In Moscow, meanwhile, the Kremlin pedaled furiously to rebuff suggestions that the Russian leader had made concessions in Genoa. During a meeting with cabinet officials on July 23, for instance, Putin bluntly denied that there had been a major breakthrough in Genoa and said that “we confirmed our adherence to the 1972 Anti-Ballistic Missile Treaty.” He defended the Putin-Bush joint statement more generally, moreover, arguing that it could open the way to taking “significant steps to reduce levels of strategic weapons”–a policy that he said is in Russia’s interest–and that the agreement had the added benefit of ensuring that national missile defense and strategic weapons are “examined as a whole–one section without any doubt depends on the other” (AP, Reuters, July 23). Russian Foreign Minister Igor Ivanov, preparing for talks with U.S. Secretary of State Colin Powell in Hanoi, likewise defended the Putin-Bush agreement, saying that Russia had in fact always supported the linking of missile defense and strategic arms talks and that the Genoa agreement therefore represented no departure from existing Russian policy (Strana.ru, July 24).

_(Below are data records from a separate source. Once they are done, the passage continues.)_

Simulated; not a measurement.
{"series": "O K edges: oxygen vacancies in amorphous In–Ga–Zn oxides with In:Ga = 1:3", "what_changes": "Zn's share of the cations, and the rate of cooling where the members' names differ in it", "about": "These values are gathered from the members' own records, and the series may have further members that aren't given here. A pair of members is compared in the methods that have both. The methods disagree on it if two put it in opposite orders, each by more than any stated margin, and it's otherwise too close to tell if one is within that margin. Signs are counted likewise. A percentage is null where the mean size is within the margin. Agreement between methods doesn't show that they're right.", "quantities": [{"quantity": "the mean over a film of the change from the perfect film in the edge of the most changed O within 4 Å at charge +2, in eV", "methods_and_checks": ["Plane-wave PAW DFT in VASP 6.6.1, with the potentials In_d, Ga_d_GW, Zn, O and H, at 450 eV, in a periodic amorphous cell of about 72 metal atoms, made self-consistent at the one k-point (¼, ¼, ¼). Each run begins with a rough one in PBEsol, which in a charged cell gives a BRMIX warning, as it starts from neutral atoms. Every run is a single point at a structure that r²SCAN relaxed in our DFT code, in a cell that a learned potential had quenched. A defect's structure is a minimum from a search about one site. It needn't be the lowest there, nor its charge the stable one. The cell has one defect for about 100 O, and a uniform background cancels any charge. Its O are matched to the perfect film's by the least movement, which also names any vacant site, and a distance from the defect is from the nearest of that site and its H. The O K edge is the absorption of X-rays by one O's 1s electron, in the dipole approximation, as the mean of three polarisations. The cell is made self-consistent, without spin, with a whole 1s electron or half of one taken from that O and from the cell, in the meta-GGA r²SCAN or LAK. With that density held, the empty levels are found at four special k-points. A line's energy is its level, plus the cost in total energy of the whole hole in the same functional, plus one constant for each method, which puts crystalline ZnO's highest peak at 537.6 eV, the median of seven published spectra, which span 1.1 eV. Lines are Gaussians, 1 eV wide at half height, and there are no vibrations or excitations of a second electron. Everything is for 528 to 548 eV. The edge is where the cross-section first reaches 0.25 Mb, the mean energy is weighted by it, and a peak is a maximum that stands out by 3% of the highest. An initial-state shift is the depth of r²SCAN's 1s level with no hole, less the mean in the perfect cell. For that, the levels of the half of the atoms that lie furthest from the defect are aligned with the perfect cell's. The O is the hydroxyl's, or at a vacancy the one within 4 Å whose level the vacancy changes most, up or down. It's compared with the O at the same site of the perfect film. A film's spectrum would be the mean over all its O. In, Ga and Zn count as bonded to O within 2.65, 2.35 and 2.5 Å, and to H within 2.45, 2.2 and 2.25, and H to O within 1.3. At three sites in r²SCAN with a whole hole, a 3×3×3 mesh in place of the four k-points changed the cross-section by 1% on average, and moved the edge and peaks by at most 0.1 eV, though a faint peak can come or go. No larger cell was tried, and no second code has repeated a spectrum. Six measured peaks of crystalline β-Ga₂O₃, In₂O₃ and Mg(OH)₂ were compared with our nearest ones. On the scale that we had fixed beforehand, from the highest peaks of ZnO and MgO, r²SCAN's with a whole hole were 1.0 eV off on average, or 30% of the peaks' spacing, which misses our bar of 15%. That matched different peaks of MgO, so after seeing the spectra we set the scale here on ZnO alone. On it the miss is 0.5 eV (15%) with a whole hole in either functional, which is no fresh test. Half a hole does as well on the oxides, but gives no separate first peak in the hydroxide. The heights weren't checked, and we found no measured spectrum of a film like these or of a defect. Sites with no such form, which can be most of them, give no value. Two sites that lead to one form count once, and a quantity is over those that have it in all its methods. The methods share their atoms, so they can agree on a difference that is only the sample's scatter."], "members": [{"member": "In:Ga:Zn = 1:3:2, cooled at 10 K/ps", "note": "Over 16 values, with a standard error of about 0.16. In 7, the form leaves a lasting rearrangement of the film.", "r²SCAN, whole hole": -0.1, "r²SCAN, half a hole": -0.13, "LAK, whole hole": -0.14}, {"member": "In:Ga:Zn = 1:3:6, cooled at 10 K/ps", "note": "Over 17 values, with a standard error of about 0.11. In 7, the form leaves a lasting rearrangement of the film. In 1, the form relaxes to another structure in HSE06. In 1, the form was replaced as its site's lowest by a wider search.", "r²SCAN, whole hole": -0.26, "r²SCAN, half a hole": -0.28, "LAK, whole hole": -0.3}], "agreement": {"margin": 0.22, "all methods": {"on_each_member's_sign": {"agree": 1, "disagree": 0, "too_close_to_tell": 1}, "on_each_pair's_order": {"agree": 0, "disagree": 0, "too_close_to_tell": 1}}, "r²SCAN, half a hole against r²SCAN, whole hole": {"on_each_member's_sign": {"agree": 1, "disagree": 0, "too_close_to_tell": 1}, "on_each_pair's_order": {"agree": 0, "disagree": 0, "too_close_to_tell": 1}, "mean_difference": -0.025, "mean_absolute_difference_as_percent_of_the_mean_size": null, "mean_absolute_difference_in_changes_between_members_as_percent_of_their_mean_size": null}, "LAK, whole hole against r²SCAN, whole hole": {"on_each_member's_sign": {"agree": 1, "disagree": 0, "too_close_to_tell": 1}, "on_each_pair's_order": {"agree": 0, "disagree": 0, "too_close_to_tell": 1}, "mean_difference": -0.04, "mean_absolute_difference_as_percent_of_the_mean_size": null, "mean_absolute_difference_in_changes_between_members_as_percent_of_their_mean_size": null}}}, {"quantity": "the mean over a film of the change from the perfect film in the edge of the most changed O within 4 Å at charge 0, in eV", "methods_and_checks": ["Plane-wave PAW DFT in VASP 6.6.1, with the potentials In_d, Ga_d_GW, Zn, O and H, at 450 eV, in a periodic amorphous cell of about 72 metal atoms, made self-consistent at the one k-point (¼, ¼, ¼). Each run begins with a rough one in PBEsol, which in a charged cell gives a BRMIX warning, as it starts from neutral atoms. Every run is a single point at a structure that r²SCAN relaxed in our DFT code, in a cell that a learned potential had quenched. A defect's structure is a minimum from a search about one site. It needn't be the lowest there, nor its charge the stable one. The cell has one defect for about 100 O, and a uniform background cancels any charge. Its O are matched to the perfect film's by the least movement, which also names any vacant site, and a distance from the defect is from the nearest of that site and its H. The O K edge is the absorption of X-rays by one O's 1s electron, in the dipole approximation, as the mean of three polarisations. The cell is made self-consistent, without spin, with a whole 1s electron or half of one taken from that O and from the cell, in the meta-GGA r²SCAN or LAK. With that density held, the empty levels are found at four special k-points. A line's energy is its 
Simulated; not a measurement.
{"formula": "BeZnSn2As4", "space_group": "I-4", "property": "point defect", "of": {"defect": "Zn on Be's site"}, "method": {"name": "HSE06 supercell at one k-point, with the atoms held where r²SCAN left them after a search in PBEsol, and corrected for its size", "program": "VASP 6.6.1, with our DFT code for the band gap and the permittivities, and pydefect 0.10.1 for the correction", "known_error": "This sort of defect wasn't checked systematically, but donors' levels deeper than 0.1 eV were 0.3 eV from measured ones on average, and anion vacancies' 0.5 eV."}, "notes": ["Charges from +2 to −2 were calculated, in a supercell of 48 atoms whose images lie 10.7 Å apart. There, at one mean-value k-point, away from Γ, VASP relaxed 13 defect structures with PBEsol, and then, with r²SCAN, the best at each charge that the defect held. A relaxation stops, often at its first step in the second functional, once it is predicted to gain under 4 meV more in the first or 8 meV in the second, and that gain is counted. One that runs out of steps may have up to 50 meV left. The size correction (after Kumagai and Oba) uses a static permittivity of 14.3 to 14.4 by axis.", "An electron that might trap itself beside it wasn't sought. Only the nearest neighbours are listed, so longer bonds may be left out.", "The remaining notes are on the crystal's structure and ground state.", "With spin–orbit coupling a gap in r²SCAN is usually too narrow, so it needn't be nearer the real one than the gap without."], "structure": {"cell": {"a": 5.73, "c": 11.554}, "sites": [["Be", "2a", 0, 0, 0], ["Zn", "2c", 0, 0.5, 0.25], ["Sn", "2b", 0, 0, 0.5], ["Sn", "2d", 0, 0.5, 0.75], ["As", "8g", 0.2119, 0.2362, 0.1197]], "relaxed_in": "r²SCAN", "starting_structure": "a calculated one from the Open Quantum Materials Database"}, "values": {"host_band_gap_eV": 1.15, "stable_charges": [0], "transition_levels": []}, "ground_state": {"method": "r²SCAN", "program": "our DFT code", "energy_above_hull_meV_per_atom": 5, "magnetic_order": "none"}, "notes_on_the_results": {"notes": ["VASP then ran HSE06 on two of the defect's structures and on the perfect cell, with the atoms held. Those are the states that were stable in r²SCAN or might become so, and the hybrid hasn't tested any other charge. The valence-band top is the perfect cell's highest level, moved by r²SCAN's step from its k-point to the true top, and the gap of 1.2 eV is HSE06's by our DFT code. These values leave out spin–orbit coupling, which narrows the ground state's gap by 0.11 eV.", "The defect is neutral at every Fermi level, with no level found in the gap. No positive state was found to be stable in the gap (though the crossing (+1/0) lies only 0.38 eV inside the valence band). No negative state was found to be stable in the gap.", "Counting from the valence-band top, the study from r²SCAN's energies, in the same gap, has no level in the gap.", "At a charge of 0, it has 4 As at 2.44 Å, where Be had 4 As at 2.28 Å.", "The remaining notes are on the crystal's structure and ground state.", "At its size, the gap in r²SCAN is typically 20 to 40% too narrow, by our tests, and can be under half the real one."]}, "run_times": {"this_property": ["Our DFT code, r²SCAN single point (8 atoms, 4×4×4 k-mesh): 10 s on 4 vCPUs (Intel Xeon Platinum 8488C).", "Our DFT code, HSE06 single point with band energies (8 atoms, 75 k-points, bands at 2 k-points): 56 s on 16 vCPUs (AMD EPYC).", "Our DFT code, r²SCAN single point with band energies (8 atoms, 5×5×5 k-mesh, bands at 4 k-points): 11 s on 4 vCPUs (Intel Xeon Platinum 8488C).", "Our DFT code, r²SCAN DFPT Γ-point phonons, permittivity and Born charges with their ground state (8 atoms, 200 k-points, further k-points of its own for the field's response): 5.3 min on 4 vCPUs (Intel Xeon 6975P-C).", "pydefect, finite-size charge corrections, 13 runs: 2 to 3 s each on 4 vCPUs, summing to 31 s.", "Its runs, timed or not, include those on the perfect crystal, and the semilocal search for the defect's structures."]}}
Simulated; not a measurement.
{"reaction": "[SnF₂(OH)₂(H₂O)₂] + 2 H⁺ + 2 e⁻ ⇌ [SnF₂(H₂O)] + 3 H₂O", "what": "Reduction of Sn(IV) with 2 × fluoride, at a net charge of 0, to Sn(II), with a proton for each electron", "ligand": {"name": "fluoride", "as_a_neutral_molecule": "HF", "SMILES_without_its_movable_protons,_and_with_its_donors_numbered": "[F-:1]"}, "about": "An equilibrium in water at 25 °C and infinite dilution, of the sort that decides what wet etches, cleans and polishes dissolve and keep in solution. A complex here has one central atom, and is given in its lowest form found, with whatever number of bound waters that has. Ions and ligands are crossed to fill series, so many of these species would really precipitate, polymerise or react further, or form too slowly to be seen, and none of that is considered.", "series": ["Reduction of M(IV) with 2 × fluoride, at a net charge of 0, to M(II), with a proton for each electron", "Reduction of Sn(IV) with 2 × L, at a net charge of 0, to Sn(II), with a proton for each electron", "Reduction of Sn(IV) with n × fluoride, at a net charge of 0, to Sn(II), with a proton for each electron", "Reduction of Sn(IV) with 2 × fluoride, at a net charge of q, to Sn(II), with a proton for each electron"], "method": {"solvent": "There are two models of the water, both inside a continuum. The fuller one gives each solute 12 explicit outer waters, beyond any that are bound to its centre. The other has no outer waters. The continuum has no hydrogen bonds, and hydrates small or highly charged ions too weakly, so without outer waters a reaction that neutralises charge is often too favourable by many powers of ten.", "structures": "The learned potential OrbMol-v2, with a cheap continuum and corrections from DFT, searched the number of bound waters, the donors, the protons' places, the shape and the conformation. The lowest forms were then relaxed in B3LYP-D4 by PySCF, in C-PCM water with SMD's radii, with def2-SVP on H to F, def2-TZVP on heavier atoms (less the main groups' f functions), and diffuse functions on N, chalcogens and halogens. They were ranked by their free energy in ωB97M-V, the main method, less 8 kJ/mol for each bound water, which is our estimate of its gain from outer waters. The lowest was given outer waters, as were any close second and any likely form with one or two more bound waters, which may last only among outer ones. The lowest of those was then taken, by that method and the potential's vibrations. It's used in every method. The model with no outer waters uses the form from which that cluster was begun, which needn't be its own lowest. Except under its clusters, a species is described below as it is with no outer waters.", "outer_waters": "The learned potential searched about 250 arrangements of the outer waters on that form, and B3LYP-D4 relaxed the whole of the likeliest cluster in which the solute keeps its protons and ligands. Its vibrations are from one-sided differences of DFT's forces, less the potential's estimate of their anharmonic error. A solute X has the chemical potential of X(H₂O)₁₂, less that of (H₂O)₁₂ at a twelfth of the liquid's concentration. One minimum so stands for the liquid's many arrangements. The solute's conformation isn't searched again among the waters, so it may keep an inner hydrogen bond that they would really open. A free ligand, or an ion with only water's ligands, has the mean of up to three independent searches. Any CCSD(T) value with outer waters is ωB97M-V's, plus what CCSD(T) changes in the reaction without them, in which each proton is for this counted as H₃O⁺ less H₂O. There is none if a species has another form among the waters.", "free_energies": "All methods share the terms for nuclear motion: a rigid rotor with B3LYP-D4's unscaled harmonic vibrations, from differences of its forces, with Grimme's free-rotor entropy for modes under about 100 cm⁻¹. Small imaginary wavenumbers, which waters' nearly free turns often give, count as real. The terms include the spin's multiplicity and the symmetry number, which for a complex and its clusters is that of its donors on the nearest ideal polyhedron, halved if it's chiral and its ligand isn't. A linear complex has the whole molecule's, if that is larger. Other forms, conformers and orbital degeneracy aren't counted. Solutes are at 1 mol/L, and water is the pure liquid.", "energies": "Final energies are single points by PySCF, in the def2-TZVPD basis with density fitting, in SMD's continuum of water at 25 °C, with SMD18's radii for Br and I and at least 2 Å for each metal. Elements past Kr have def2's scalar-relativistic core potentials, and there is no other relativity, no spin–orbit coupling and no counterpoise correction. The second continuum is C-PCM, with 1.2 times the van der Waals radii (1.32 Å for H, and at least 2.4 Å for metals) and no surface tensions. The values in a vacuum are on the same structures. There most ions with two or more negative charges don't bind their last electrons, which only the basis holds in. CCSD(T) is a composite estimate of its basis limit in a vacuum, with ωB97M-V's solvation energy added: Hartree–Fock in quadruple zeta, MP2's correlation extrapolated from triple and quadruple zeta (both by PySCF), and Psi4's DLPNO-CCSD(T) less its local MP2 in triple zeta, with its normal cut-offs, but for a tight one on pairs and looser ones on triples. The bases are jun-cc-pV(n+d)Z for H, B to F and Al to Cl, cc-pwCVnZ for the d block, and aug-cc-pwCVnZ less its highest diffuse shell for the heavier p block, with core potentials from Cu on. The d block's outer cores and the heavier p block's d shells are correlated, and other cores are frozen. On 14 small reactions of ours, the local approximation was 0.014 eV (0.6% of their mean size) from canonical CCSD(T) on average, and at most 0.04 eV (3%), and bound every complex a little too weakly.", "water": "With outer waters, a water molecule's chemical potential is the step from (H₂O)₁₂ to (H₂O)₁₃, by the means of about 16 searches of each. Without them, it's that of one molecule in the continuum, at 55.34 mol/L.", "electrons": "The electron is at the standard hydrogen electrode, with H₂ gas at 1 bar calculated in the same method.", "properties": "Charges, spins and Wiberg's bond orders are of ωB97M-V's orbitals in SMD, in intrinsic atomic orbitals that are built on the free atoms' Hartree–Fock orbitals. The frontier levels are that calculation's too, where the lowest empty one is often a diffuse state, and the dipole is about the centre of mass.", "tests": "Of 210 species that were searched again with twice the starts, 7 came out over 14 kJ/mol lower with outer waters, which is 2.5 powers of ten in a constant, and 5 as much higher. The largest fall was 20 kJ/mol. Of 893 searches of outer waters on ions that had several, 4 ended over 25 kJ/mol above another. Such a stray is left out, but wouldn't be noticed in a complex with a ligand, which has only one. In 91 reactions with no outer waters, ωB97M-V/def2-QZVPPD was 3.0 kJ/mol from the main method on average (4.7% of their free energies' mean size). In 91 reactions with no outer waters, ωB97M-V by Psi4 was 0.9 kJ/mol from the main method on average (1.4% of their free energies' mean size).", "runs": "The runs below include those on rival forms, whose warnings needn't apply to the forms that are used."}, "results": [{"model": "with 12 outer waters", "equation": "[SnF₂(OH)₂(H₂O)₂] + 2 H⁺ + 2 e⁻ ⇌ [SnF₂(H₂O)] + 3 H₂O", "known_error": "Against 64 potentials that were measured, or follow from measured constants, ωB97M-V's values with 12 outer waters were 0.19 V off on average (33% of their mean size), with a mean error of +0.12. The other methods' average misses were: PBE0-D3(BJ) 0.19, r²SCAN-D4 0.30, CCSD(T) 0.09 (on 12). Between like-charged cases that differ only in the ion or the ligand, the 95 changes were off by 35% of their measured mean size, and 96% of the 75 of 0.2 V or more had the right sign. Within one 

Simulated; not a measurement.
{"material": "amorphous Bi₆₃Te₃₇ oxide", "family": "optical oxide films and glasses", "design": {"base": "Te", "second": "Bi", "second_percent": 63, "third": null, "third_percent": 0, "fourth": null, "fourth_percent": 0}, "nominal_atomic_percent": {"Bi": 23.46, "O": 62.76, "Te": 13.78}, "method": "One cell of this glass, which learned potentials quenched from the melt and DFT then relaxed. One cell's values scatter about the glass's. Springs kept the hot anions from pairing. So fast a quench leaves more disorder than a real glass has, and the composition may really crystallise or unmix. VASP then calculated the cells in r²SCAN+rVV10 at one k-point, without spin. A cell counts as relaxed if no force is over 0.15 eV/Å. A learned potential proposes how the ions follow a strain or a field, and directions in which it slides are pinned. That can leave one cell's modulus a fifth too high. The moduli are Voigt's averages, an upper bound. Neighbours are counted within 1.32 times the cation's usual distance to its three nearest anions, and their means are over the cations. The mean bond length averages each kind of bond's median. The formation energy is from the elements' crystals and molecules, whose runs had their own cutoff and k-meshes, with no correction. The electrons' responses are plain r²SCAN's. The spectrum is of independent electrons on a finer mesh, with the empty bands raised by HSE06's shift. Tauc's line is fitted where α is 30,000 to 200,000 per cm, and no gap is given where it ends well below the cells' lowest transitions. The index is at 633 nm, from ε∞ in a finite field, with that spectrum's dispersion.", "check_against_measurements": {"summary": "Against measurements on dense films and bulk glasses of oxides and oxynitrides, this method's mean error, and its root-mean-square error in a change, were: density 1% low and 5% (45 cases); Young's modulus 18% low and 21% (29 cases); index 1% high and 3% (34 cases); dielectric constant κ 3% low and 37% (76 cases); Tauc gap 13% low and 23% (31 cases, and 1 with no value). Over amorphous materials of all sorts, they were 1% high and 2% for 50 bond lengths, and 1% high and 13% for 53 coordination numbers. No formation energy or thermal conductivity was compared.", "properties": {"density": {"bar": "met", "least_change_taken_as_resolved": "12%"}, "Young's modulus": {"bar": "missed, with an error in a change of 21% (23% among films), against a bar of 11% and 64% for predicting no change", "least_change_taken_as_resolved": "26%"}, "refractive index": {"bar": "missed, with an error in a change of 4.1% among films, against a bar of 3.5% and 19% for predicting no change", "least_change_taken_as_resolved": "7%"}, "dielectric constant κ": {"bar": "missed, with an error in a change of 37% (45% among films), against a bar of 15% and 90% for predicting no change", "least_change_taken_as_resolved": "57%"}, "Tauc gap": {"bar": "missed, with an error in a change of 23%, against a bar of 9% and 39% for predicting no change", "least_change_taken_as_resolved": "26%"}, "mean bond length": {"bar": "missed, with an error in a change of 2.7% among films, against a bar of 2% and 22% for predicting no change", "least_change_taken_as_resolved": "4%"}, "mean coordination number": {"bar": "missed, with an error in a change of 13% (15% among films), against a bar of 10% and 69% for predicting no change", "least_change_taken_as_resolved": "17%"}}}, "atoms_in_the_cell": {"Bi": 24, "O": 64, "Te": 14}, "density_g_per_cm3": 7.612, "youngs_modulus_gpa": 48.559, "mean_coordination": 5.0, "mean_bond_length_angstrom": 2.237, "formation_energy_ev_per_atom": -1.259, "bulk_modulus_gpa": 37.09, "shear_modulus_gpa": 18.942, "failures": [], "structure_from_the_learned_potential": {"cubic_cell_side_angstrom": 12.173, "positions_angstrom": {"Bi": [[2.472, 7.391, 2.978], [0.173, 2.823, 10.533], [7.626, 1.262, 6.844], [4.796, 11.55, 4.124], [5.819, 10.147, 9.458], [12.002, 7.528, 6.675], [7.74, 4.346, 2.231], [4.959, 3.371, 5.35], [8.873, 7.444, 0.129], [2.838, 0.859, 6.791], [0.928, 4.474, 4.784], [2.394, 4.406, 7.943], [11.525, 4.277, 1.444], [6.984, 4.869, 10.168], [5.257, 7.654, 12.137], [10.587, 10.955, 7.264], [2.445, 8.605, 9.368], [7.215, 11.016, 0.296], [10.125, 6.934, 3.621], [8.427, 4.679, 6.468], [11.154, 5.965, 9.784], [11.904, 11.413, 10.86], [6.435, 7.223, 3.503], [3.983, 4.286, 2.279]], "O": [[6.305, 11.782, 10.732], [8.589, 0.244, 8.687], [1.215, 5.425, 0.726], [4.033, 0.125, 8.421], [9.846, 10.64, 4.518], [9.64, 2.966, 2.63], [2.862, 2.448, 9.564], [1.035, 9.434, 10.948], [9.956, 6.212, 1.644], [8.181, 10.979, 6.705], [7.772, 5.786, 8.388], [7.192, 2.634, 3.565], [8.365, 5.59, 3.902], [4.628, 1.016, 5.556], [11.707, 8.903, 3.19], [9.107, 11.783, 11.457], [0.455, 9.953, 6.521], [9.461, 7.756, 9.716], [6.707, 9.033, 11.072], [1.475, 0.03, 9.611], [4.572, 1.459, 2.602], [8.932, 2.865, 7.65], [1.27, 3.208, 2.723], [3.77, 5.957, 0.968], [1.926, 8.438, 4.874], [7.023, 0.922, 1.085], [5.8, 5.19, 3.188], [4.306, 5.293, 6.733], [2.865, 2.553, 0.594], [5.502, 6.204, 10.676], [0.329, 7.375, 8.677], [6.572, 3.293, 6.61], [6.32, 6.959, 5.884], [3.947, 9.795, 10.375], [9.105, 1.58, 5.245], [2.915, 11.007, 5.505], [11.962, 5.808, 3.623], [11.178, 10.52, 9.185], [9.043, 8.935, 2.4], [2.288, 11.869, 0.32], [5.762, 10.117, 5.524], [10.108, 8.916, 7.148], [8.47, 5.566, 11.41], [2.675, 10.461, 2.777], [10.793, 4.061, 6.011], [0.914, 2.887, 7.205], [10.746, 1.237, 10.066], [4.452, 7.795, 8.165], [7.191, 11.79, 4.125], [4.969, 11.001, 1.184], [11.162, 3.723, 8.832], [1.042, 5.009, 10.163], [0.14, 1.919, 0.638], [11.185, 9.686, 0.471], [5.664, 3.413, 0.904], [11.375, 7.176, 11.592], [4.478, 7.926, 3.07], [9.931, 6.443, 7.228], [3.451, 2.934, 6.76], [2.743, 5.552, 3.946], [1.266, 5.713, 6.55], [10.997, 4.065, 11.543], [6.937, 7.087, 1.2], [2.539, 7.226, 11.075]], "Te": [[11.109, 2.685, 7.246], [8.677, 1.45, 3.38], [5.21, 1.55, 0.83], [0.348, 8.404, 0.24], [10.413, 10.206, 2.722], [3.199, 10.356, 0.96], [3.201, 0.693, 10.087], [1.328, 10.219, 4.801], [2.523, 5.339, 11.534], [4.499, 7.162, 6.381], [1.669, 1.629, 1.723], [8.695, 7.708, 8.032], [8.869, 1.102, 10.33], [7.654, 10.178, 5.083]]}}, "structure_relaxed_by_dft": {"cubic_cell_side_angstrom": 11.952, "positions_angstrom": {"Bi": [[2.197, 7.308, 3.008], [0.261, 2.526, 10.319], [7.055, 1.126, 6.956], [4.726, 11.256, 4.061], [6.203, 10.137, 9.372], [11.718, 7.483, 6.501], [7.441, 4.547, 2.009], [5.027, 3.049, 4.922], [8.749, 7.309, 11.876], [2.598, 1.166, 6.823], [0.757, 4.059, 4.778], [2.523, 4.857, 7.708], [11.229, 4.168, 1.384], [6.757, 4.699, 9.919], [5.206, 7.559, 0.031], [10.296, 10.768, 7.459], [2.604, 9.023, 9.106], [7.219, 10.742, 0.784], [9.928, 6.798, 3.541], [8.247, 4.333, 6.264], [11.035, 5.641, 9.387], [11.501, 11.09, 10.994], [6.156, 7.176, 3.581], [3.657, 4.299, 2.296]], "O": [[6.712, 11.746, 10.875], [8.397, 11.82, 8.789], [1.173, 5.246, 0.637], [5.033, 0.027, 8.563], [9.67, 10.537, 4.321], [9.417, 3.054, 2.738], [2.939, 1.903, 8.909], [1.182, 9.365, 10.836], [9.794, 6.078, 1.547], [7.902, 10.951, 6.422], [7.538, 5.545, 8.106], [6.928, 2.811, 3.524], [8.056, 5.693, 3.803], [5.222, 0.954, 5.493], [11.539, 8.778, 3.138], [9.251, 11.481, 11.608], [0.412, 9.843, 6.581], [9.13, 7.416, 9.431], [6.846, 8.979, 11.319], [2.284, 11.28, 8.94], [4.445, 1.522, 2.652], [8.796, 2.868, 7.779], [1.144, 3.12, 2.599], [3.636, 5.955, 0.947], [1.743, 8.37, 4.89], [6.997, 1.097, 1.356], [5.545, 5.165, 3.132], [3.373, 6.776, 7.397], [2.713, 2.485, 0.491], [5.476, 6.301, 10.321], [0.309, 7.263, 8.465], [6.241, 3.275, 6.622], [5.752, 6.848, 5.816], [4.219, 9.897, 10.363], [8.484, 1.723, 5.328], [2.826, 10.889, 5.524], [11.614, 5.455, 3.53], [10.882, 10.079, 9.316], [8.899, 8.921, 2.188], [2.375, 11.656, 0.277], [5.712, 9.681, 5.287], [9.752, 8.759, 7.016], [8.251, 5.308, 11.211], [2.491, 10.325, 2.748], [10.577, 3.569, 5.798], [0.569, 1.579, 6.36], [10.525, 1.091, 9.864], [4.765, 8.894, 7.901], [7.042, 11.162, 3.642], [4.938, 10.807, 1.371], [11.579, 3.311, 8.325], [1.164, 4.824, 9.808], [0.027, 1.641, 0.63], [11.045, 9.335, 0.395], [5.506, 3.471, 0.843], [11.209, 6.951, 11.134], [4.207, 7.943, 2.977], [9.627, 6.259, 6.845], [3.06, 3.221, 6.143], [2.597, 5.45, 3.94], [0.921, 5.431, 6.486], [10.865, 3.897, 11.112], [6.844, 6.808, 1.228], [2.302, 7.127, 10.866]], "Te": [[10.674, 2.204, 7.094], [8.391, 1.607, 3.395], [5.195, 1.602, 0.915], [0.521, 8.011, 0.046], [10.342, 10.081, 2.544], [3.187, 10.138, 1.011], [3.636, 0.352, 9.824], [1.211, 10.195, 4.857], [2.514, 5.274, 11.268], [4.345, 8.036, 6.274], [1.603, 1.5, 1.657], [8.372, 7.416, 7.751], [8.614, 0.854, 10.373], [7.726, 9.899, 4.888]]}}, "run_times": ["melt and quench on the learned potential PET-MAD-S 1.6 (with VASP's single points, to correct its pressure), 6 runs (102 atoms): 5,997 to 11,500 s each on 4 vCPUs (AMD EPYC).", "r²SCAN+rVV10 relaxation in VASP, 6 runs (102 atoms): 757 to 1,973 s each on 16 vCPUs (AMD EPYC, Intel Xeon).", "r²SCAN response to a field in VASP, 4 runs (102 atoms): 1,140 to 2,655 s each on 16 vCPUs (AMD EPYC).", "r²SCAN+rVV10 force constants in VASP, 3 runs (102 atoms): 372 to 1,128 s each on 16 vCPUs (AMD EPYC, Intel Xeon).", "r²SCAN+rVV10 elastic constants in VASP, 6 runs (102 atoms): 868 to 1,515 s each on 16 vCPUs (AMD EPYC, Intel Xeon).", "HSE06 levels in VASP, 4 runs (102 atoms): 125 to 335 s each on 16 vCPUs (AMD EPYC, Intel Xeon).", "r²SCAN optical spectrum in VASP, 4 runs (102 atoms): 523 to 1,008 s each on 16 vCPUs (AMD EPYC, Intel Xeon).", "a step, with no result: 2,504 s on 16 vCPUs (Intel Xeon)."]}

This same argument was developed more fully, moreover, by analyst Dmitry Gornostaev in a piece published on the Kremlin-connected Strana.ru web site. Clearly serving as a Kremlin mouthpiece, Gornostaev argued that the Russian-U.S. joint statement had in fact served Russian goals by overturning a Bush administration policy of separating offensive and defensive strategic arms talks and by returning negotiations between the two countries to a format not unlike those that prevailed before Bush assumed the presidency. “In essence,” Gornostaev writes, “this is a return to the past–to the time of the Clinton administration–to a format of Russian-U.S. consultations on questions of strategic stability that included both strategic offensive weapons and missile defense.” He claimed that the Genoa meeting had also boosted another Russian initiative, one calling for the creation of working groups to discuss these issues. Russia had already formed its delegations, Gornostaev observed, and had been waiting for the United States to do the same. He claimed that the Genoa meeting had compelled the U.S. administration to commit publicly to launching these arms talks. He concluded, not surprisingly, by asserting that the Genoa agreement in no way threatened to bury the ABM treaty. Equally important, Gornostaev suggested that Putin’s agreement in Genoa that there have been changes in the world did not signal, as some sources have suggested, the Russian president’s embrace of the Bush administration’s world view and its concomitant call for missile defense. Admitting that the world has changed also should not be interpreted to mean that Moscow is prepared to abandon the ABM treaty, Gornostaev wrote, “which is a most important treaty and which has made it possible to preserve global stability” for nearly twenty-nine years (Strana.ru, July 23).

The Russian debate over the July 22 statement seems set nevertheless to intensify. Kommersant has staked out an obviously oppositionist position, while a commentary in Nezavisimaya Gazeta did just the opposite by assuming a posture of almost obsequious praise for the Russian president’s performance in Genoa (Nezavisimaya Gazeta, July 24). The generally pro-government Izvestia, on the other hand, published one commentary (by Yevgeny Bai) suggesting that Putin’s actions in Italy had sharply undermined those U.S. congressional Democrats who oppose the Bush administration’s missile defense plans, and another suggesting that Putin had indeed made concessions to Bush, but that the prospect of improved ties with Washington justified them (Izvestia, July 24-25). The sharp differences in the analysis of these various commentaries were noteworthy in part for what they say about the complexity of the issues at hand and the difficulties still to be confronted in the arms control talks scheduled to take place in the weeks to come. They are also interesting for the contrast they provide to Russian press commentary in the wake of the first Bush-Putin meeting last month in Slovenia. On that occasion a number of Russian publications triumphantly proclaimed Putin to have been the victor, and suggested that he had outclassed his U.S. counterpart in the course of a brief meeting in Slovenia (see the Monitor, June 18, 20).